A Good Friday for Failures

As I ran laps in my local park a couple of days ago, I saw the usual assortment of people—friends exercising together while they talked, parents corralling kids, and others running as I did (but faster and with less wheezing).

Darting around walkers going in the same direction is a common occurrence. Not a problem—it’s a public park, so we have to share the path.

But as I neared the finish line on my final lap, I encountered the more frustrating obstacle: someone walking towards me on the wrong side of the path who didn’t look like she planned to move.

Irritation flashed through me. How stupid can you be not to realize everyone else is walking on the left? I dodged her in a huff, hoping she’d see my subtle eye roll and move to the other side. Probably too selfish to even notice.

The scene lasted only seconds, but the tension in my body and mind lingered. That’s all it took—a minor, fleeting irritation, and ugly thoughts ate away at my joy like acid.

Different Instinct

Only an hour or two earlier, I’d sat out on my back deck with my Bible open to John 19. Seeing it as fitting for Holy Week, I read the familiar account of Jesus’s crucifixion. I noticed, as I had many times before, Jesus’s kindness towards his mother. Amid his agony, he makes sure Mary will be provided for.

But I’d never thought much about John, the one Jesus entrusts his mother to. The one who had, hours earlier, abandoned Jesus as he was arrested, fleeing to save himself (Matt. 26:31, 56). The one who hadn’t stepped in to try to prevent the soldiers putting Jesus on that cross.

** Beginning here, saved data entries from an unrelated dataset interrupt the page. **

crystal  space group  case  experimental value  functional  result
orthorhombic manganese tin sulfide Mn$_2$SnS$_4$  Cmmm, No. 65  -  -  r2SCAN linear response  magnon bandwidth by linear response 29 meV
tetragonal barium gold oxide BaAu$_2$O$_4$  I4$_1$/a, No. 88  -  -  r2SCAN  bulk modulus 104 GPa
orthorhombic BaFe$_2$OS$_2$  Pmmn, No. 59  -  -  r2SCAN  magnetic moment 0.00 μB/atom
rhombohedral radium germanide RaGe$_3$  R-3m, No. 166  -  -  r2SCAN  formation energy -0.30 eV/atom
cubic vanadium ruthenium silicide V$_6$RuSi  Pm-3, No. 200  -  -  r2SCAN  magnetic moment 0.00 μB/atom
triclinic calcium manganese oxide CaMn$_4$O$_8$  P-1, No. 2  transition: Néel  -  r2SCAN+U fit to orders  Curie-Weiss temperature by the fit to orders 16 K
rhombohedral KV(SO$_4$)$_2$  R-3, No. 148  -  -  r2SCAN  largest atomic moment 1.56 μB; magnetisation 0.15 T; lead of parallel spins over the best other order 0.0 meV per magnetic atom
orthorhombic ScTh$_2$PS$_4$  Pbam, No. 55  -  -  r2SCAN  magnetic moment 0.00 μB/atom
orthorhombic thallium lead oxide Tl$_2$PbO$_2$  Pnma, No. 62  -  -  HSE06  theoretical least direct gap 0.86 eV
orthorhombic calcium yttrium zirconium oxide CaY$_2$ZrO$_6$  Ibca, No. 73  -  -  r2SCAN  density 4.69 g/cm³; energy above competing phases 27 meV/atom; cohesive energy 7.01 eV/atom
SrBr2  C2/m  -  -  r2SCAN, harmonic  lowest optical phonon at Γ (negative if imaginary) by r2SCAN 20 cm⁻¹; highest phonon at Γ without the LO shift by r2SCAN 151 cm⁻¹; lowest phonon among the waves that double the cell (negative if imaginary) by r2SCAN 14 cm⁻¹; most imaginary phonon (negative, or 0 if there is none) by r2SCAN 0 cm⁻¹; top of the phonon spectrum by r2SCAN 182 cm⁻¹; mean phonon frequency by r2SCAN 96 cm⁻¹
hexagonal Co-In compound CoIn  P6/mmm, No. 191  -  -  r2SCAN  largest atomic moment 1.72 μB; magnetisation 0.52 T; size of the spin polarisation at Fermi level 54 %; lead of parallel spins over the best other order 8.1 meV per magnetic atom
rhombohedral InSe  -  -  electronic permittivity 7.34 (layered, in the basal plane, reflectivity)  r2SCAN  electronic permittivity by r2SCAN 6.71
rhombohedral Fe(OH)$_3$  R3c, No. 161  -  -  r2SCAN+U+rVV10  volume 7.7 Å³/atom
NbMoO2F4  P-1  -  -  r2SCAN+U  volume 15.8 Å³/atom
ZnFeF4  Cmmm  start: HSE06  -  DFT (HSE06)  band gap of the HSE06 run from which G0W0 starts 2.84 eV
rhombohedral rubidium potassium oxide RbKO  R-3m, No. 166  -  -  r2SCAN+rVV10  exfoliation energy 8.8 meV/Å²
orthorhombic GeO$_2$  Pnma, No. 62  -  GeO2 (rutile, P42/mnm): band gap 4.68 eV  HSE06  theoretical band gap 4.64 eV
orthorhombic Na-Sc-Sn compound NaScSn  Pnma, No. 62  -  -  r2SCAN  volume 27.6 Å³/atom
D019 YMg$_3$  -  -  -  PBE  formation energy -0.09 eV/atom
hexagonal Tb-Ga compound TbGa$_2$  P6/mmm, No. 191  -  formation enthalpy -216.9 kJ/mol (high-temperature direct synthesis calorimetry)  r2SCAN  formation energy -0.79 eV/atom
Na8P2O9  R-3  -  -  a learned potential, on a structure that the potential relaxed and DFT didn't  volume by a learned potential, on a structure that it relaxed and DFT didn't 14.02 Å³ per atom; formation energy by a learned potential, on a structure that it relaxed and DFT didn't -2.213 eV per atom; energy above rivals by a learned potential, on a structure that it relaxed and DFT didn't 98 meV per atom
orthorhombic manganese titanium oxide Mn$_2$TiO$_5$  Cmc2$_1$, No. 36  -  -  r2SCAN+U  largest atomic moment 3.35 μB; magnetisation 1.01 T; lead of parallel spins over the best other order 3 meV per magnetic atom
monoclinic calcium magnesium cobalt oxide CaMgCo$_2$O$_6$  C2/c, No. 15  -  -  r2SCAN  volume 12.0 Å³/atom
HSE06 hybrid DFT run on (001) TaIr surface (Pmma), film thickness 9.6 Å finished: calculated energy gap = 0.00 eV
LMBJ run on GaSO3H (P-1) finished: calculated energy gap = 6.66 eV
GW (G0W0 from r2SCAN) run on Ba2Si (Pnma) finished: calculated energy gap = 0.26 eV
r2SCAN+SOC run on In2CuAu3Sn3 (P3m1) finished: calculated energy gap = 0.00 eV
When atomic H adsorbed on Ru(0001) precovered with 1.3 chd per nm² (1.59 nm² cell, chd: 1,3-cyclohexadiene) is calculated with rev-vdW-DF2 (remark: this method missed its lab check on clean surfaces; the search may have missed a lower arrangement of the layer), the formation energy (against H2(g)) is -0.60 eV.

Simulation summary

We ran MACE-MPA-0 (machine-learned potential) on monoclinic Mo1 Sn1 Te8 Zr2 in #10 (remark: doubtful: it relaxed to a cell whose proportions differ from the given one's by over 8%) and found that its lowest optical phonon at the zone centre (negative if imaginary) is -58.82 cm⁻¹.

We ran Tersoff (force field) on GeSi5 in P3m1 (at 1 GPa) and found that its lowest optical phonon at the zone centre (negative if imaginary) is 63.85 cm⁻¹.

We ran MACE-MPA-0 (machine-learned potential) on CuAlSi2O6 in C2/c and found that its lowest optical phonon at the zone centre (negative if imaginary) is 26.11 cm⁻¹.

When Hf3Cr3C4 in P3m1 is calculated with MACE-MPA-0 (machine-learned potential), the lowest optical phonon at the zone centre (negative if imaginary) is -59.52 cm⁻¹.

When tetragonal ordered Sc0.6Al0.4N in #139 is calculated with DFT (r2SCAN), the lowest optical phonon at the zone centre (negative if imaginary) is 97.78 cm⁻¹.

When wurtzite InAs in P63mc is calculated with DFT (PBEsol), the lowest optical phonon at the zone centre (negative if imaginary) is 37.21 cm⁻¹.

We ran PBE+D3(BJ) on ZrMoS4 in P-6m2 (-2.4% biaxial strain in the (0001) plane, other dimensions held) and found that its lowest optical phonon at the zone centre (negative if imaginary) is 27.81 cm⁻¹.

When tetragonal Fe1 Mn1 in #123 (biaxial ε_∥ = -1.5%, (100) plane) is calculated with PET-OMat-S (machine-learned potential), the lowest optical phonon at the zone centre (negative if imaginary) is 194.7 cm⁻¹.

Calculated properties

Co2Se3S12 (R3, #146) by DFT-PBE => net moment 0.00 μB per atom
La2Ir9Pb3B4 (P6/mmm) by DFT-r2SCAN => net moment 0.00 μB per atom
HS2O3Cl3 (P1) by r2SCAN+D4 => net moment 0.00 μB per atom
YNiAl2Si (I4/mmm, #139) by DFT-PBE => net moment 0.00 μB per atom
orthorhombic perovskite BaCeO3 (Pnma, #62) by DFT-r2SCAN => net moment 0.00 μB per atom
RbBa2I5 (Cmcm, #63) by DFT-PBE => net moment 0.00 μB per atom
A-site-ordered BaNdMn2O6 by DFT-r2SCAN (remark: 4f moments left out) => net moment 0.70 μB per atom
NbMo3Mn3 (P-6m2, #187) by r2SCAN+rVV10 => net moment 0.00 μB per atom
Tl2TeBr2Cl4 (I4/m) by r2SCAN+rVV10 => net moment 0.00 μB per atom
NaCuSe (F-43m, #216) by DFT-r2SCAN => net moment 0.00 μB per atom
PbFeF6 (R-3, #148) by r2SCAN+U => net moment 0.51 μB per atom
Lu2MoO6 (I-42m, #121) by DFT-r2SCAN => net moment 0.00 μB per atom
CaMgGe2O6 (C2/c) by DFT-r2SCAN => net moment 0.00 μB per atom
LiFeAs (P4/nmm) by r2SCAN+rVV10 => net moment 0.00 μB per atom
K4Na5Rh2O9 (P-1, #2) by DFT-r2SCAN => net moment 0.00 μB per atom
Cs3SbSe4 (I-43m, #217) by r2SCAN+rVV10 => net moment 0.00 μB per atom
Co2PdNb4Se12 (C2/m, #12) by r2SCAN+rVV10 => net moment 0.00 μB per atom
TlLu2S2I3 (Imm2, #44) by DFT-PBE => net moment 0.00 μB per atom
Ca4FeO5 (Cm, #8) by r2SCAN+U => net moment 0.00 μB per atom
BaLaTe2 (P63/mmc, #194) by DFT-PBE => net moment 0.00 μB per atom
CaAc2Te2F4 (P-3m1, #164) by DFT-HSE06 => net moment 0.00 μB per atom
NaHgF4 (I-4m2, #119) by DFT-HSE06 => net moment 0.00 μB per atom
AgRe2O8 (P-1, #2) by DFT-r2SCAN (remark: the magnetic order is undecided) => net moment 0.09 μB per atom
LiSb(BO3)2 (R-3c, #167) by DFT-r2SCAN => net moment 0.00 μB per atom
K3MgCo2F9 (P4/mmm) by r2SCAN+U => net moment 0.00 μB per atom
Na2Mn3Cl8 (R-3m, #166) by r2SCAN+U+rVV10 (remark: the magnetic order is undecided) => net moment 0.00 μB per atom
NaLiBe2As2 (P4/nmm, #129) by DFT-r2SCAN => net moment 0.00 μB per atom
Ce2Os6B (Fm-3m, #225) by DFT-r2SCAN => net moment 0.00 μB per atom
Rb2HfO3 (P63/mcm, #193) by DFT-PBE => net moment 0.00 μB per atom
K2Na2PdH4 (Cmcm, #63) by r2SCAN+rVV10 => net moment 0.00 μB per atom
CoTeO3 (Pnma) by r2SCAN+U => net moment 0.00 μB per atom
ThMoPd6 (P63/mmc, #194) by DFT-r2SCAN => net moment 0.32 μB per atom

Imagine how devastating it would’ve been for John not only to see Jesus’s crucifixion but to then be seen by him. To make eye contact with the friend you’d betrayed while he endured the suffering you’d done nothing to prevent.

What did John expect in that moment? Did he think he’d get anger from Jesus? Judgment? Disappointment, at least?

Not from this Saviour. Instead, Jesus dignified John with a display of trust. In response to the Pharisees, Jesus had once repeated the Old Testament command to “Honor your father and mother” (Matt. 15:4). Now, he lived that out himself by giving John charge of his mother. He treated him like a brother, not a traitor.

While bearing the punishment deserved by sinners like John, Jesus looked out on the crowd—on his disciple, on his mother, and on the other women there—with gentleness and mercy. The torment of his body didn’t poison his heart. Love came naturally.

No Easy Lesson

I’m ashamed of the order of these two scenes. Writing this article would have been easier if I’d run first and read second. It’d make a neat lesson: I got angry, and then I changed after reading the Bible. I could pretend, at least until I went to the park again, that I was all fixed.

But there’s no tidy resolution here. I’d genuinely marvelled at Jesus’s gentleness, then laced up my shoes and ran out with a heart so full of selfishness that it spilled over at the slightest provocation.

All I can do is come back to John 19 again—come back to Jesus. When I lock eyes with him, I’ll find mercy there as John did. I’m not like Jesus, so he became like me. He came into this world as a frail human, able to be betrayed and killed. He took my sins to that cross and said aloud, so it’d be repeated through the millennia, “It is finished” (v. 30). Seeing his grace didn’t change me instantly, but it’s the only way I’ll ever change.

I’ll never stop needing this Good Friday scene. Under the lightest pressure—a stitch in my side and an oblivious person in my path—my instinctive response was anger and judgment. Under the crushing pressure of physical agony and sin-bearing, Jesus’s instinctive response was grace and compassion.

What a difference. Hallelujah, what a Saviour.

1 Comments

  1. Justin Morris March 30, 2024 at 9:23 pm

    Our selfish sin is no joke, but your park encounter made me chuckle. You see, five years ago, I had a violent crash on my bicycle, which (long story short) left me permanently and completely blind in one eye. Needless to say, I now have a heightened fear of crashing.
    Unrelated, I’ve been a Christian since my freshman year of college 38 years ago, and I’ve never uttered a curse word in all those years. My family and friends find that remarkable.
    But a couple years ago I was riding on a municipal path and came around a turn to see groundskeeper in the middle of the path, about 50 feet ahead. We locked eyes and I thought surely he’s going to step off the path. But of course he didn’t, so I had to dramatically veer into the grass – on half inch tires that are distintly not intended for riding in grass. As I rode by in a panic, I yelled to him, “Get out of the way dumba**.”
    The one and only time I’ve ever cursed. And a nice blow to my pride and self-righteousness.
    So I sympathize with your plight in the park; and though it makes me chuckle, it reminds me of Jesus’ great kindness toward John and toward us. Grace and Peace!